It was the 4th case he'd seen that day.

No fever either, happy, playing, just an occasional deep cough.



Pneumonia.



I was so glad that I followed that whim to just go in anyway!

So here's to my poor little Lee-bee.

Sunday, February 22, 2009

True Story

On Valentine's Day, my husband was out of town. I decided to surprise him by writing a Facebook note on 25 things I love about him. I worked on it for the whole morning. I was on #23 when Liam came over and pushed a key, I have no idea what it was, and my note was gone. Poof! Gone. Irretrievable. It had been clever, tender, funny, and absolutely impossible to reproduce. Sad, huh? I have now decided to dedicate an entire post to telling one story that I think was #17. It's too good to be missed.

One of the things I love about my husband is that he's brave.
He's always thinking of contingencies- what to do if a car swerves in front of us in our lane, what to do if this or that bad thing happens.
One day he was driving to work and took a turn he'd never taken before. Just as he realized his mistake, he saw a pregnant woman hurrying across the busy street pulling a toddler along behind her. As he approached, he saw another car coming, and it was obvious to Lewis that the other driver couldn't see her because of the glare. Without thinking, he sped up and stopped his car between the woman and the other car. The driver screeched to a stop, barely missing Lewis' demo car and was furious with him for being in his way. He never saw the woman and child he almost hit.

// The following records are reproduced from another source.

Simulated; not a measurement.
{"formula": "Bi2N2Se3", "space_group": "P-1", "property": "electric field gradients and quadrupole couplings", "method": {"name": "r²SCAN+rVV10", "program": "dft", "known_error": "In our tests on 74 crystals, 83 quadrupole couplings of various elements lay typically 10% from the measured ones, and within 25% four times in five, though small ones can be far off."}, "notes": ["The gradients are for atoms at rest. Vzz is the tensor's principal value of largest size. A coupling is the size of eQVzz/h, for the isotope's tabulated quadrupole moment Q (Stone, IAEA, INDC(NDS)-0833, 2021, and for Bi arXiv:2503.19488). A site's number counts its element's sites in the structure's order. The gradients are calculated with harder PAW data than usual, which can change the gradients at elements other than Bi by about a tenth.", "Spin–orbit coupling is left out, which can move the gradients at and beside Bi. In our tests it moved some heavy elements' by next to nothing, and Bi's in Bi₂Se₃ by over half.", "The remaining notes are on the crystal's structure and ground state.", "The ground state's two gaps alone don't show whether spin–orbit coupling has inverted the bands.", "Without spin–orbit coupling, the gap in r²SCAN+rVV10 of a compound of Pb, Bi or Po can be far wider than the real one, as it is in PbTe and Bi₂Te₃.", "With spin–orbit coupling a gap in r²SCAN+rVV10 is usually too narrow, unless the bands are inverted, so it needn't be nearer the real one than the gap without."], "caution": "The crystal's structure or ground state is in some doubt; see the notes after the results.", "structure": {"cell": {"a": 4.153, "b": 7.114, "c": 7.87, "alpha": 79.33, "beta": 61.7, "gamma": 73.01}, "sites": [["Bi", "2i", 0.4605, 0.2881, 0.8834], ["N", "2i", 0.4584, 0.952, 0.471], ["Se", "1a", 0, 0, 0], ["Se", "2i", 0.0693, 0.4289, 0.2404]], "relaxed_in": "r²SCAN+rVV10", "starting_structure": "a calculated one from the Alexandria database"}, "values": {"sites": {"Bi": {"Vzz_1e21_V_per_m2": -16.9, "asymmetry": 0.05, "Vzz_axis": "towards a neighbouring Se", "isotope": "209Bi", "quadrupole_coupling_size_MHz": 172, "highest_NQR_line_MHz": 28.7}, "N": {"Vzz_1e21_V_per_m2": -11.1, "asymmetry": 0.07, "isotope": "14N", "quadrupole_coupling_size_MHz": 5.49, "highest_NQR_line_MHz": 4.21}, "Se1": {"Vzz_1e21_V_per_m2": -31.5, "asymmetry": 0.02}, "Se2": {"Vzz_1e21_V_per_m2": 14.6, "asymmetry": 0.07}}}, "ground_state": {"method": "r²SCAN+rVV10", "program": "dft", "energy_above_hull_meV_per_atom": 103, "magnetic_order": "none"}, "notes_on_the_results": {"notes": ["By Löwdin's projections, Bi's p orbital along the axis of Vzz holds 0.77 electrons, and the two across it 0.77 each on average. These counts move charge from anions to cations, so they compare only between sites with like neighbours, and to about 0.03 electron. In our tests an imbalance of under 0.2 electron followed the gradient poorly.", "The remaining notes are on the crystal's structure and ground state.", "The crystal's relaxation moved far from the starting structure."]}, "run_times": {"this_property": ["r²SCAN+rVV10 single point with electric field gradients (7 atoms, 192 k-points, 800 eV cutoff): 22 s on 16 vCPUs (AMD EPYC).", "r²SCAN+rVV10 single point (7 atoms, 192 k-points): 19 s on 16 vCPUs (AMD EPYC).", "Together these used 11 vCPU-minutes."]}}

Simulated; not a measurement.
{"formula": "Pd2PtTe2", "space_group": "Ibam", "property": "plasma frequency and Fermi velocity", "method": {"name": "r²SCAN", "program": "The DFT code and BoltzTraP2 26.3.1", "known_error": "In our tests on 28 metals, its plasma frequencies missed the measured ones by 13% in the median and were mostly too high, most of all in the magnets Fe and FeSn, at 1.7 and 2.6 times the measured."}, "notes": ["BoltzTraP2 interpolated the bands from 9371 irreducible k-points. The sums over the Fermi surface are at 300 K, without spin–orbit coupling. The plasma frequency is Drude's, unscreened. All electrons are taken to have one mean free path λ, which isn't calculated. Correlations that make electrons heavier are left out."], "values": {"plasma_frequency_eV": 3.73, "rms_fermi_velocity_1e5_m_per_s": 3.94, "resistivity_times_mean_free_path_1e-16_ohm_m2": 15.2, "lowest_plasma_frequency_eV": 3.36, "highest_plasma_frequency_eV": 3.91, "resistivity_times_mean_free_path_along_best_axis_1e-16_ohm_m2": 13.4, "resistivity_times_mean_free_path_along_worst_axis_1e-16_ohm_m2": 18.7}, "structure": {"cell": {"a": 6.537, "b": 11.082, "c": 5.54}, "sites": [["Pd", "8j", 0.1431, 0.3909, 0], ["Pt", "4a", 0, 0, 0.25], ["Te", "8j", 0.2468, 0.1486, 0]], "relaxed_in": "r²SCAN", "starting_structure": "a calculated one from the Alexandria database"}, "ground_state": {"method": "r²SCAN", "program": "dft", "energy_above_hull_meV_per_atom": 78, "magnetic_order": "none"}, "notes_on_the_results": {"notes": ["The plasma frequency is 3.91 eV along c, 3.90 along b and 3.36 along a, with a root mean square of 3.73. On their own k-mesh, these sums have 0.69 states per eV and atom at the Fermi level.", "The resistivity times λ is 13.4 × 10⁻¹⁶ Ω m² along c, 14.5 along b and 18.7 along a, with a harmonic mean of 15.2."]}, "run_times": {"this_property": ["r²SCAN single point with band energies, 21 runs (10 atoms, 240 k-points): from 18 s (bands at 77 k-points) to 60 s (bands at 520 k-points) on 16 vCPUs, summing to 13 min.", "BoltzTraP2, band interpolation and Boltzmann transport, 4 runs (10 atoms): from 4 s (6 bands, 520 irreducible k-points) to 11 s (6 bands, 1,124 irreducible k-points) on 4 vCPUs (AMD EPYC), summing to 29 s.", "BoltzTraP2, band interpolation and Boltzmann transport, 2 runs (10 atoms, 6 bands): 32 s (3,263 irreducible k-points) and 4.4 min (9,371 irreducible k-points) on 32 vCPUs (Intel Xeon).", "Together these used 6.0 vCPU-hours."]}}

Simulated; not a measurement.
{"formula": "Tl4PbTe3", "space_group": "I4/mcm", "property": "relaxed structure and ground state", "method": {"name": "r²SCAN", "program": "VASP 6.6.1", "in_general": "The crystal is relaxed with density functional theory in VASP, a plane-wave PAW code, using r²SCAN, a meta-GGA functional, with spin. DFT starts from a learned potential's guess (PET-MAD or PET-OMat) where that lies near the starting structure, and from the starting structure too where the guess goes far. A few collinear magnetic orders are tried wherever a moment survives, and the relaxation keeps the starting symmetry unless such an order lowers it. All this is at 0 K, for perfectly ordered crystals, without zero-point energy, spin–orbit coupling, a Hubbard U or long-range dispersion forces. VASP gives the energies, forces and stresses, and our own optimiser moves the atoms and the cell, with the stress corrected for the finite cutoff.", "caveats": ["Spin–orbit coupling, which is left out, may narrow or close this gap. In our tests on 186 insulators with lead, pooled over methods from PBE and r²SCAN to hybrids and G₀W₀, it took 0.3 eV off the gap in the median, and up to 1.4."]}, "structure": {"cell": {"a": 8.957, "c": 13.319}, "sites": [["Tl", "16l", 0.1461, 0.6461, 0.1592], ["Pb", "4c", 0, 0, 0], ["Te", "4a", 0, 0, 0.25], ["Te", "8h", 0.3342, 0.8342, 0]], "relaxed_in": "r²SCAN", "starting_structure": "a measured one from the Crystallography Open Database", "before_relaxation": {"space_group": "I4/mcm", "cell": {"a": 8.849, "c": 13.059}, "sites": [["Tl", "16l", 0.1476, 0.6476, 0.162], ["Pb", "4c", 0, 0, 0], ["Te", "4a", 0, 0, 0.25], ["Te", "8h", 0.336, 0.836, 0]]}}, "values": {"volume_Å3_per_atom": 33.39, "density_g_per_cm3": 8.75, "formation_energy_eV_per_atom": -0.408, "cohesive_energy_eV_per_atom": 2.65, "band_gap_eV": 0.45, "least_direct_gap_eV": 0.45, "magnetic_order": "none"}, "measured": ["Measured at an unlisted temperature: a = 8.849 Å and c = 13.059 Å (Inorganic Materials (USSR) 24, 1265, 1988; COD 1539243). The relaxed volume is 4.5% larger. In the measured cell, the relaxed fractional coordinates put every atom within 0.05 Å of its measured place."], "notes_on_the_results": {"notes": ["Relaxed Tl₄PbTe₃: space group I4/mcm, 16 atoms in the primitive cell, 33.39 Å³ per atom, 8.75 g/cm³", "Neighbours: Tl has 5 Te (1 at 3.19, 2 at 3.51 and 2 at 3.64 Å) and 4 Tl (2 at 3.56, 1 at 3.58 and 1 at 3.70 Å). Pb has 6 Te (2 at 3.33 and 4 at 3.34 Å) [PbTe₆ octahedron]. Te1 has 2 Pb at 3.33 Å and 8 Tl at 3.64 Å. Te2 has 6 Tl (2 at 3.19 and 4 at 3.51 Å) and 2 Pb at 3.34 Å.", "Formation energy: −0.408 eV per atom, from hcp Tl (space group P6_3/mmc), fcc Pb (space group Fm-3m) and trigonal Te (space group P3_121).", "Magnetism: no moments survive from a start with parallel spins.", "Band gap (r²SCAN): 0.45 eV, direct, at Γ. Spin–orbit coupling, which is left out, may narrow or close this gap. In our tests on 186 insulators with lead, pooled over methods from PBE and r²SCAN to hybrids and G₀W₀, it took 0.3 eV off the gap in the median, and up to 1.4."]}, "run_times": {"this_calculation": ["VASP, r²SCAN single point (16 atoms, 2×2×2 k-mesh, spin-polarised, light settings): 4.2 min on 4 vCPUs (AMD EPYC).", "The learned potential PET-OMat, finite-difference Hessian to precondition DFT's relaxation, 2 runs (16 atoms): 9 s each on 4 vCPUs (Intel Xeon).", "VASP, r²SCAN relaxation, 2 runs (16 atoms): 6.4 min (75 k-points, 3 steps) and 6.5 min (3×3×3 k-mesh, 4 steps) on 16 vCPUs (AMD EPYC).", "VASP, r²SCAN single point with band energies (16 atoms, 75 k-points, bands at 45 k-points): 7.2 min on 16 vCPUs (AMD EPYC).", "Together these used 5.7 vCPU-hours."]}}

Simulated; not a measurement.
{"formula": "C14H12F2MgO6", "space_group": "P2_1/c", "property": "Bader charges", "method": {"name": "r²SCAN+rVV10, with Bader's analysis of the density", "program": "our DFT code", "known_error": "In our tests on over 100 crystals, our DFT code's and VASP's mean charges of an element differed by 0.01 e in the median, and by about 0.3 e at most, in perchlorates, where our DFT code's match a calculation with all the electrons."}, "notes": ["Sites are numbered by element in the order of the structure's list, and are given only where an element's atoms differ by 0.05 e or more.", "A Bader charge is not an oxidation state: in a salt it's usually smaller, and in an alloy it also counts how the atoms share the space.", "Our own script averages the atoms' charges, and gives any maximum of the density on a bond between two like atoms of a non-metal or metalloid to those atoms.", "The remaining notes are on the crystal's structure and ground state.", "The gap in r²SCAN+rVV10 is typically 20 to 30% too narrow, by our tests."], "values": {"mean_charges_e": {"Mg": 1.78, "H": 0.27, "C": 0.31, "O": -1.32, "F": -0.7}, "charges_of_unlike_sites_e": {"H1": 0.63, "H2": 0.63, "H3": 0.1, "H4": 0.08, "H5": 0.08, "H6": 0.08, "C1": 1.69, "C2": 0.0, "C3": -0.01, "C4": -0.01, "C5": 0.02, "C6": 0.02, "C7": 0.46}, "mean_basin_volumes_Å3": {"Mg": 4.6, "H": 5.2, "C": 9.8, "O": 15.9, "F": 16.5}}, "structure": {"cell": {"a": 14.773, "b": 6.618, "c": 7.112, "beta": 100.89}, "sites": [["Mg", "2a", 0, 0, 0], ["H", "4e", 0.0306, 0.143, 0.4038], ["H", "4e", 0.0747, 0.1289, 0.621], ["H", "4e", 0.2085, 0.1208, 0.9164], ["H", "4e", 0.2522, 0.0162, 0.3881], ["H", "4e", 0.3735, 0.1666, 0.08], ["H", "4e", 0.4163, -0.0293, 0.561], ["C", "4e", 0.1254, 0.7298, 0.287], ["C", "4e", 0.2217, 0.7005, 0.3893], ["C", "4e", 0.2549, 0.5073, 0.4438], ["C", "4e", 0.2794, 0.6322, 0.9308], ["C", "4e", 0.3455, 0.4807, 0.5353], ["C", "4e", 0.3699, 0.6559, 0.0251], ["C", "4e", 0.4008, 0.6506, 0.5738], ["O", "4e", 0.0649, 0.2207, 0.5116], ["O", "4e", 0.0687, 0.5816, 0.2813], ["O", "4e", 0.103, 0.6035, 0.7092], ["F", "4e", 0.4887, 0.6265, 0.6662]], "relaxed_in": "r²SCAN+rVV10", "starting_structure": "a measured one from the Crystallography Open Database"}, "ground_state": {"method": "r²SCAN+rVV10", "program": "our DFT code", "energy_above_hull_meV_per_atom": 216, "magnetic_order": "none"}, "notes_on_the_results": {"notes": ["The basins leave out 3% of the cell, where the density is under 0.001 electrons per bohr³."]}, "run_times": {"this_property": ["Our DFT code, r²SCAN+rVV10 single point with Bader charges (70 atoms, 60 k-points): 37 s on 16 vCPUs (AMD EPYC)."]}}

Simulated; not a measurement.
{"formula": "Cu2SnTe4", "space_group": "I-42m", "property": "electric field gradients and quadrupole couplings", "method": {"name": "r²SCAN+rVV10", "program": "dft", "known_error": "In our tests on 74 crystals, 83 quadrupole couplings of various elements lay typically 10% from the measured ones, and within 25% four times in five, though small ones can be far off."}, "notes": ["The gradients are for atoms at rest. Vzz is the tensor's principal value of largest size. A coupling is the size of eQVzz/h, for the isotope's tabulated quadrupole moment Q (Stone, IAEA, INDC(NDS)-0833, 2021).", "Spin–orbit coupling is left out, which can move the gradients at and beside Sn and Te. In our tests it moved some heavy elements' by next to nothing, and Bi's in Bi₂Se₃ by over half."], "caution": "Some of these results are doubtful; see the notes after them.", "structure": {"cell": {"a": 5.975, "c": 11.191}, "sites": [["Cu", "4d", 0, 0.5, 0.25], ["Sn", "2a", 0, 0, 0], ["Te", "8i", 0.2162, 0.2162, 0.372]], "relaxed_in": "r²SCAN+rVV10", "starting_structure": "a calculated one from the Alexandria database"}, "values": {"sites": {"Cu": {"Vzz_1e21_V_per_m2": -0.28, "asymmetry": 0.0, "Vzz_axis": "along c", "isotope": "63Cu", "quadrupole_coupling_size_MHz": 1.48, "highest_NQR_line_MHz": 0.742}, "Sn": {"Vzz_1e21_V_per_m2": 1.74, "asymmetry": 0.0}, "Te": {"Vzz_1e21_V_per_m2": 33.6, "asymmetry": 0.18}}}, "ground_state": {"method": "r²SCAN+rVV10", "program": "dft", "energy_above_hull_meV_per_atom": 57, "magnetic_order": "none"}, "notes_on_the_results": {"notes": ["By Löwdin's projections, Cu's d orbitals hold 9.73 electrons, and dxy + dx²−y² − (dxz + dyz)/2 − dz² is −0.05, with z along the axis of Vzz. These counts move charge from anions to cations, so they compare only between sites with like neighbours, and to about 0.03 electron. A positive imbalance makes Vzz more positive, but uneven p orbitals, which aren't counted, often outweigh it.", "At Sn and Te, a coarser mesh of k-points may change the gradient by up to a quarter, or by 0.04 × 10²¹ V/m² where it is small."]}, "run_times": {"this_property": ["r²SCAN+rVV10 single point with electric field gradients, 2 runs (7 atoms): 15 s (972 k-points) and 22 s (2,025 k-points) on 16 vCPUs (AMD EPYC).", "r²SCAN+rVV10 single point (7 atoms, 432 k-points): 45 s on 4 vCPUs (Intel Xeon).", "Together these used 13 vCPU-minutes."]}}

Brave and heroic? That's just the beginning.

A few years ago Lewis was in school full-time and in order to see each other, we had to sneak late-night dates to fast food joints. It was a hot summer night when we decided to hit Carl's Jr. As we pulled up, I was jabbering away, trying to download a whole day's worth of thoughts in a short time. I didn't notice that a car had pulled up the wrong way, parallel to the entrance. Lewis noticed him though, he saw him pull up farther until the driver could see the counter and who was working. He told me later that the hair rose on his neck. He'd parked by this time, as had the suspicious car. He'd just decided that we should just bag it and go, because of the bad feeling he had about the situation, but I was already almost to the restaurant door. A short skinny Mexican kid got out of the car beside us. He was wearing a big, puffy satin coat, with one arm tucked in the front zipper concealing something. I noticed this, and thought it was odd, but what was odder was what my husband did. He held the door open for the guy, and looking down at him with a smile, clapped his hand on his shoulder, greeting him in a really friendly way. The guy looked way, way up at Lewis and smiled nervously. I assumed that Lewis must have known him from school. The kid walked up to the counter and just stared at the lone teenage girls working the late shift, all the time holding his hand inside his coat. None of the girls working seemed to recognize him. He never even glanced at the menu. My husband walked right up and stood behind him, right in his space. He looked from the girls, to Lewis, then back again. Before long, he walked out without a word.

All this time, I was oblivious. I was thinking about what flavor of milkshake I wanted. I didn't know that Lewis was calculating what he would do if the guy whipped out a gun. Depending on the caliber, he had it all planned out and was ready.

Now is he a handy guy to have around, or what?